The Obama administration released the infamous OLC torture memos today in essentially unredacted form. The ACLU has published them online.

If there was ever a day to read Glenn Greenwald’s blog, this is it.

Here’s one notable paragraph, written in 2005 by Steven Bradbury:

Each year, in the State Department’s Country Reports on Human Rights Practices, the United States condemns coercive interrogation techniques and other practices employed by other countries. Certain of the techniques the United States has condemned appear to bear some resemblance to some of the CIA interrogation techniques. In their discussion of Indonesia, for example, the reports list as “psychological torture” conduct that involves “food and sleep deprivation,” but give no specific information as to what these techniques involve. In their discussion of Egypt, the reports list as “methods of torture” “stripping and blindfolding victims; suspending victims from a ceiling or doorframe with feed just touching the floor; beating victims [with various objects]; … and dousing victims with cold water.” See also, e.g., Algeria (describing the “chiffon” method, which involves “placing a rag drenched in dirty water in someone’s mouth”); Iran (counting sleep deprivation as either torture or severe prisoner abuse); Syria (discussing sleep deprivation and “having cold water thrown on” detainees as either torture or “ill-treatment”). The State Department’s inclusion of nudity, water dousing, sleep deprivation, and food deprivation among the conduct it condemns is significant and provides some indication of an executive foreign relations tradition condemning the use of these techniques.

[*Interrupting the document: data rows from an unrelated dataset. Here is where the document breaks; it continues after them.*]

The F-F pair (F_O–F_O) in low quartz (silicon(IV) oxide) (charge +1, spin 1/2, about C1 symmetry, nucleus: O with 2 Si at 1.59 to 1.63 Å, 1.59 Å from the atom with the most spin, the higher in isotropic coupling's size of 2 such) was studied in HSE06 hybrid DFT (remark: this charge is never the stable one), where its isotropic hyperfine parameter a for ¹⁷O equals -48.6 MHz, its uniaxial hyperfine constant b of the oxygen-17 nucleus (A∥ = a + 2b) equals -13.9 MHz, its ¹⁷O CQ equals -5.00 MHz, its asymmetry parameter η equals 0.25, its integrated spin magnetization in the atom's Voronoi volume equals 0.083 electrons and its atomic s spin population ρs (PAW sphere) equals 0.006 electrons. Mo incorporated on the Hf sublattice in monoclinic hafnium(IV) oxide in P21/c (charge -1, spin 3/2, about C1 symmetry, nucleus: O with 3 Hf at 2.08 to 2.13 Å, 2.69 Å from the atom with the most spin) was studied in DD-PBE0 on HSE06 geometries, where its isotropic hyperfine parameter a for ¹⁷O equals -11.3 MHz, its uniaxial hyperfine constant b of the oxygen-17 nucleus (A∥ = a + 2b) equals -1.85 MHz, its ¹⁷O CQ equals 1.75 MHz and its integrated spin magnetization in the atom's Voronoi volume equals 0.051 electrons. Within r2SCAN on HSE06 geometries, the O-O pair (O_i–O_i) in sapphire (aluminum(III) oxide) (charge -1, spin 1/2, about C1 symmetry, nucleus: O with 3 Al at 1.85 to 1.91 Å and 1 O at 1.90 Å, part of the defect and with the most spin) (remark: this charge is never the stable one; in a test radical the isotropic part was over 25% off the all-electron value) is found to have an isotropic hyperfine parameter a for ¹⁷O of -68.5 MHz and a uniaxial hyperfine constant b of the oxygen-17 nucleus (A∥ = a + 2b) of -81.3 MHz.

Calculated properties

revTPSS predicts that tetragonal ScYSi (I4/mmm) (remark: the magnetic order is undecided) has a maximum local magnetic moment of 0.09 μ_B, a magnetic polarization J of 0.06 T, an abs((N_↑ − N_↓)/(N_↑ + N_↓)) at E$_F$ of 8 % and an energetic preference for ferromagnetism over the lowest-lying alternative ordering of 1 meV per magnetic atom. r2SCAN+U+rVV10 predicts that BiCuNi2O6 (R3) has an atomic volume of 10.6 Å^3/atom. DFT (r2SCAN) gives trigonal AgScTe$_2$O$_6$ (P$\bar{3}$m1) a magnetization M of 0.00 μB/atom. r2SCAN+U gives rhombohedral CrF$_3$ (R$\bar{3}$c) a magnetization M of 0.00 μB/atom. DFT (r2SCAN) predicts that CrGe2 (P4/mmm) has a magnetization M of 0.00 μB/atom. r2SCAN+rVV10 predicts that orthorhombic MnCrAsF (Pmmn) has a ρ of 5.07 g/cc, an energy relative to the most stable decomposition products of 203 meV/atom, a cohesive energy E$_c$ of 3.90 eV per atom and a density of states at the Fermi energy of 0.29 per eV per atom. DFT (r2SCAN) gives Ca3RhBi3 (Immm) a ρ of 6.94 g/cc, an energy relative to the most stable decomposition products of 27 meV/atom, a cohesive energy E$_c$ of 3.46 eV per atom and a density of states at the Fermi energy of 0.14 per eV per atom. r2SCAN+rVV10 gives YInHfTe5 (Pm) a ρ of 6.13 g/cc, an energy relative to the most stable decomposition products of 56 meV/atom and a cohesive energy E$_c$ of 4.24 eV per atom.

Calculated properties

In5BAs6 in Pm, No. 6
functional: r²SCAN
589 nm reflectivity: 37.19 %
optical constant n at 589 nm: 3.791
extinction coefficient κ (λ = 589 nm): 1.090
optical constant n at 193 nm: 1.257
extinction coefficient κ (λ = 193 nm): 2.486

Nb3AlC in Cmcm, No. 63
functional: r²SCAN
589 nm reflectivity: 52.71 %
optical constant n at 589 nm: 3.542
extinction coefficient κ (λ = 589 nm): 3.054
optical constant n at 193 nm: 1.940
extinction coefficient κ (λ = 193 nm): 2.150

That paragraph points to the following footnote:

We recognize that as a matter of diplomacy, the United States may for various reasons in various circumstances call another nation to account for practices that may in some respects resemble conduct in which the United States might in some circumstances engage, covertly or otherwise. Diplomatic relations with regard to foreign countries are not reliable evidence of United States executive practice and thus may be of only limited relevance here.

Update: Worth noting is the fact that Jay Bybee, the author of one of the torture memos released today, now has a lifetime appointment to a seat on the Ninth Circuit Court of Appeals.